TASK DETAILS:
Quote exactly and only this range of lines in the data below: the line that holds "Zn–Al interatomic distance 2.58 angstrom" to the line that holds "distance 2.80 angstrom", both included.

-- DATA EXCERPTS follows --

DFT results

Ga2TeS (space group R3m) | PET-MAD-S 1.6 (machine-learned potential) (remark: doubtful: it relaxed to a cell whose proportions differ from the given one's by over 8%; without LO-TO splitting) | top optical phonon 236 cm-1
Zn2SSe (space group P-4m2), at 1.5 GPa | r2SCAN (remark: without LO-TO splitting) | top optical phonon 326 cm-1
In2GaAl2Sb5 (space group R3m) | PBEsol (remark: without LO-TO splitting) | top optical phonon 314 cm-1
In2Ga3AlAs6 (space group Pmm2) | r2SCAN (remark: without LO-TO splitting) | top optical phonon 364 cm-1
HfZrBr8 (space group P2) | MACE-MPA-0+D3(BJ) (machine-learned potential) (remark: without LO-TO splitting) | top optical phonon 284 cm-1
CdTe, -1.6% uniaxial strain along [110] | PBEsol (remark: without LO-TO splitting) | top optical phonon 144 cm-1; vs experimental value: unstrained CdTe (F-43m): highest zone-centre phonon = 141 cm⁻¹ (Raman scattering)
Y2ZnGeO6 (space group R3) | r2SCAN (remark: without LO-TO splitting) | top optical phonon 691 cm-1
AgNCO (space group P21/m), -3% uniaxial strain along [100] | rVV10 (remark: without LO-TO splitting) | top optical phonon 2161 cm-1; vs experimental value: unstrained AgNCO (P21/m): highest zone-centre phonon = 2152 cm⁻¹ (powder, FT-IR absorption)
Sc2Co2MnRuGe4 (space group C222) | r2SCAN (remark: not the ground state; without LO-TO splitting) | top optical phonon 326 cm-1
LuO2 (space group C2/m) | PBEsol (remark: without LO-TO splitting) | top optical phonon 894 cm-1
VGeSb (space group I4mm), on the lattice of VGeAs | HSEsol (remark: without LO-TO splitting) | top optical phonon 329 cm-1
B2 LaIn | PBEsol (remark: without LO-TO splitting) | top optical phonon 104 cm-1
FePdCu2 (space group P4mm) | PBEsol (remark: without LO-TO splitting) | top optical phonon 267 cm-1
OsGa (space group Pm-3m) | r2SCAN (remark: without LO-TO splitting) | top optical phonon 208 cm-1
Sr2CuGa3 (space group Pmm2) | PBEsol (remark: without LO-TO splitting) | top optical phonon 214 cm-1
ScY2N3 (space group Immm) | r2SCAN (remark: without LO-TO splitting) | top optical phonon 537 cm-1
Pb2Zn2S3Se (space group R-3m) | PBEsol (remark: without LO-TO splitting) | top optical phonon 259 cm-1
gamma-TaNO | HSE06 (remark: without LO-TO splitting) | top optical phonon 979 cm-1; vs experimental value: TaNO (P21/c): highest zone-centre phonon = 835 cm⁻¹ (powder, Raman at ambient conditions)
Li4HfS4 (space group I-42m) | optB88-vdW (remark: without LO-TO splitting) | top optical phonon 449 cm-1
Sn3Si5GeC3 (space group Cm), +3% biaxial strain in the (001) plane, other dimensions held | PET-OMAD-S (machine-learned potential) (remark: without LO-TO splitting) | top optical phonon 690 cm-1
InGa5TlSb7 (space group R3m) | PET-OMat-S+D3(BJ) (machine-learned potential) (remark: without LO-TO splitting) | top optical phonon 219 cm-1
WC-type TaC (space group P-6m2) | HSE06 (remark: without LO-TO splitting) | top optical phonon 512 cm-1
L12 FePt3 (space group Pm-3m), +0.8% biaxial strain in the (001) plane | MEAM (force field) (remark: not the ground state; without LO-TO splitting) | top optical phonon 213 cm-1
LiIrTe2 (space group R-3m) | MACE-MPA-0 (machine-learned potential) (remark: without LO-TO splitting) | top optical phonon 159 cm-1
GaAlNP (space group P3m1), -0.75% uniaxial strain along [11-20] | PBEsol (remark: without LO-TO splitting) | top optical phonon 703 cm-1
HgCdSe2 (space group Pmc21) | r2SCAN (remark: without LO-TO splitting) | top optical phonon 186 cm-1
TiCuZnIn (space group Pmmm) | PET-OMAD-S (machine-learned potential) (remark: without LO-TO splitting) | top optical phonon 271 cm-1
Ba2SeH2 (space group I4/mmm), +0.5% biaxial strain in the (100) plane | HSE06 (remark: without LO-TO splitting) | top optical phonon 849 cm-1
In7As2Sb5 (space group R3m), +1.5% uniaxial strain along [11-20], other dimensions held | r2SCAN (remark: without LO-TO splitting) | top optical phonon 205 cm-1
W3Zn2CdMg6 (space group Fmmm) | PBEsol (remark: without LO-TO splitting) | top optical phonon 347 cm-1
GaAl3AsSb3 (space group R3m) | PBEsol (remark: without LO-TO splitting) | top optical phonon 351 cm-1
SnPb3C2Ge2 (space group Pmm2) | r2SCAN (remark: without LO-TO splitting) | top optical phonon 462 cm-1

-- DATA EXCERPTS concluded --
-- DATA EXCERPTS follows --

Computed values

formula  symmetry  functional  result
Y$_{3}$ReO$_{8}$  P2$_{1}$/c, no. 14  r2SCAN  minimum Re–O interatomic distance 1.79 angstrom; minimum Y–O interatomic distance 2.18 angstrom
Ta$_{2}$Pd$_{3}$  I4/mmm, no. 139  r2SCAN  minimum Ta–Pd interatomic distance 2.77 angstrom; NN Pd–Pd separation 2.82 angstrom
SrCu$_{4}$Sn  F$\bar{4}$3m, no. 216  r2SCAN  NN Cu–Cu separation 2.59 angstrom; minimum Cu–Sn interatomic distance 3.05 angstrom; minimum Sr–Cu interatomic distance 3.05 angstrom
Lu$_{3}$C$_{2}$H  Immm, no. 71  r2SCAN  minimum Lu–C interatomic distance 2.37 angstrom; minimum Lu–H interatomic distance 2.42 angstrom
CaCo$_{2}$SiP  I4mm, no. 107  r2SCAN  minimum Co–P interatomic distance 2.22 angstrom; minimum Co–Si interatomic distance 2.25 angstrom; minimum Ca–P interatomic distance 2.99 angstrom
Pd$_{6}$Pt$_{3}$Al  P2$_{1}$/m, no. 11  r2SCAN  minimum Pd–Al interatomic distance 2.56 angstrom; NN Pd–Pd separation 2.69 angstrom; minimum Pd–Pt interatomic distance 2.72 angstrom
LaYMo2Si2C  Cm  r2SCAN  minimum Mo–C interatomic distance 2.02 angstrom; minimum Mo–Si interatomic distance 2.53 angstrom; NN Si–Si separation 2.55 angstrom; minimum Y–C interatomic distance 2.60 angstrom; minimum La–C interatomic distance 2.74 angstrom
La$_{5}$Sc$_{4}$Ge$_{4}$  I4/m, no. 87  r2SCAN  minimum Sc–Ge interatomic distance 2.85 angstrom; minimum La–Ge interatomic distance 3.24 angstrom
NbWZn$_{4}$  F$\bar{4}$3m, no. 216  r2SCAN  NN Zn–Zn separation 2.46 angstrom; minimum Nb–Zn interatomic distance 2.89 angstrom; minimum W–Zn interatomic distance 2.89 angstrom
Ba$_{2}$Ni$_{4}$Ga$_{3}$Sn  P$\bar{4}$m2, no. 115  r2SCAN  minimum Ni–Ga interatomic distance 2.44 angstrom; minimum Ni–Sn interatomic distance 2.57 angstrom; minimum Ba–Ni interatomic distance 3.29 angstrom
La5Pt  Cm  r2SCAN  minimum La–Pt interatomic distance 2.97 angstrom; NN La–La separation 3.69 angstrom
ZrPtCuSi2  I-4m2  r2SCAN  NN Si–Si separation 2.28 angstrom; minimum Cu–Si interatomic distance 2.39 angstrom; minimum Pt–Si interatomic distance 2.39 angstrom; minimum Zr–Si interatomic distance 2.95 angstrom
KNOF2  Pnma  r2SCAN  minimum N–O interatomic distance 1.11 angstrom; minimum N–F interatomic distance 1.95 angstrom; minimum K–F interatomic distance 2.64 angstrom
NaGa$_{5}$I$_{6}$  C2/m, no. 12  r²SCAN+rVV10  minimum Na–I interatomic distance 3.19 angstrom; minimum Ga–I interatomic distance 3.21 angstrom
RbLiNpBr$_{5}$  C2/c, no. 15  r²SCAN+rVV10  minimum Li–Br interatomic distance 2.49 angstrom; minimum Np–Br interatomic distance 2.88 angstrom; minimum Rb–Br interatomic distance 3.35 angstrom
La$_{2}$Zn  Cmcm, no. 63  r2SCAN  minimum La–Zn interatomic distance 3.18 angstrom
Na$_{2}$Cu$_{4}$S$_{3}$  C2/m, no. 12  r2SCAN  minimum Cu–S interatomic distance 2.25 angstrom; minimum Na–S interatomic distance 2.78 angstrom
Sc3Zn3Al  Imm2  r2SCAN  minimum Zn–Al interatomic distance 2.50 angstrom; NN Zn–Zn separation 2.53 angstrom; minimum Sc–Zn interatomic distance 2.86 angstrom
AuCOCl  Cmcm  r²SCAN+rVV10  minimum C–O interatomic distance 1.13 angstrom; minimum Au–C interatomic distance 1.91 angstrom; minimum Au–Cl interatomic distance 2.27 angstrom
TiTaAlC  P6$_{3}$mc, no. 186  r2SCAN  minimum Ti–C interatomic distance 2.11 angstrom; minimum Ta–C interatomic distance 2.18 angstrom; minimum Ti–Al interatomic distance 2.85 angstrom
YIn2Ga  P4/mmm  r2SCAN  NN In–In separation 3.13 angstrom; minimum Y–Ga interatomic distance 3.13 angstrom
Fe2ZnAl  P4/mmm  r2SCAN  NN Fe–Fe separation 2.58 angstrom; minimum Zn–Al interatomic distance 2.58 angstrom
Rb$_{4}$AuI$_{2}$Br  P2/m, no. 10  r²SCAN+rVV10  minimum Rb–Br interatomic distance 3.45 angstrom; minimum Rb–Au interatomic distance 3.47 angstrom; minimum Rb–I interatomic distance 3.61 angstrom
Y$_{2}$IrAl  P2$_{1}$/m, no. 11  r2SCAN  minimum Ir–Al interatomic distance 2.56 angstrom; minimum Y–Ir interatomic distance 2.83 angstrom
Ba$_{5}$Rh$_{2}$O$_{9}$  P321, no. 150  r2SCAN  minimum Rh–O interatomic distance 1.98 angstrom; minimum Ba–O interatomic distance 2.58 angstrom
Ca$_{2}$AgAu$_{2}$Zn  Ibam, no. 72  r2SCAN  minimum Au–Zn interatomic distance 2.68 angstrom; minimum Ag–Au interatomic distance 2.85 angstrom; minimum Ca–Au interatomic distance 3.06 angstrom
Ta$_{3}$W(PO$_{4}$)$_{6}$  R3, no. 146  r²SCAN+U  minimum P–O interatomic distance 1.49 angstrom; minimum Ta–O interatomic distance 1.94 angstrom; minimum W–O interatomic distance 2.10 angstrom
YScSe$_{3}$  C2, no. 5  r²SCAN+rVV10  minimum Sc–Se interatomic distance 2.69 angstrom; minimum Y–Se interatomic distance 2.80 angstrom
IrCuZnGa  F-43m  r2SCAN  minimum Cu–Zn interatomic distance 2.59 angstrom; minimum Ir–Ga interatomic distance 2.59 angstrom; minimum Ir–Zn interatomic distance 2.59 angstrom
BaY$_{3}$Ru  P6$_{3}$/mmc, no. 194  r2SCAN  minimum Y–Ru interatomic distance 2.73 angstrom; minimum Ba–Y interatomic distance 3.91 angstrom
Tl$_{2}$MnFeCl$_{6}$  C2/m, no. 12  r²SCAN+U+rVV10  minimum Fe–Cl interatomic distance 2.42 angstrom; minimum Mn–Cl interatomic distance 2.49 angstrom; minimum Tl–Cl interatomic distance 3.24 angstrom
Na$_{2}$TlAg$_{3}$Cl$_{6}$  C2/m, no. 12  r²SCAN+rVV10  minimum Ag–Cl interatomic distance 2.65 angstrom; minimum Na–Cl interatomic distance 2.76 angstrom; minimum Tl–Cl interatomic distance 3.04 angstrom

-- DATA EXCERPTS concluded --

ANSWER:
Fe2ZnAl  P4/mmm  r2SCAN  NN Fe–Fe separation 2.58 angstrom; minimum Zn–Al interatomic distance 2.58 angstrom
Rb$_{4}$AuI$_{2}$Br  P2/m, no. 10  r²SCAN+rVV10  minimum Rb–Br interatomic distance 3.45 angstrom; minimum Rb–Au interatomic distance 3.47 angstrom; minimum Rb–I interatomic distance 3.61 angstrom
Y$_{2}$IrAl  P2$_{1}$/m, no. 11  r2SCAN  minimum Ir–Al interatomic distance 2.56 angstrom; minimum Y–Ir interatomic distance 2.83 angstrom
Ba$_{5}$Rh$_{2}$O$_{9}$  P321, no. 150  r2SCAN  minimum Rh–O interatomic distance 1.98 angstrom; minimum Ba–O interatomic distance 2.58 angstrom
Ca$_{2}$AgAu$_{2}$Zn  Ibam, no. 72  r2SCAN  minimum Au–Zn interatomic distance 2.68 angstrom; minimum Ag–Au interatomic distance 2.85 angstrom; minimum Ca–Au interatomic distance 3.06 angstrom
Ta$_{3}$W(PO$_{4}$)$_{6}$  R3, no. 146  r²SCAN+U  minimum P–O interatomic distance 1.49 angstrom; minimum Ta–O interatomic distance 1.94 angstrom; minimum W–O interatomic distance 2.10 angstrom
YScSe$_{3}$  C2, no. 5  r²SCAN+rVV10  minimum Sc–Se interatomic distance 2.69 angstrom; minimum Y–Se interatomic distance 2.80 angstrom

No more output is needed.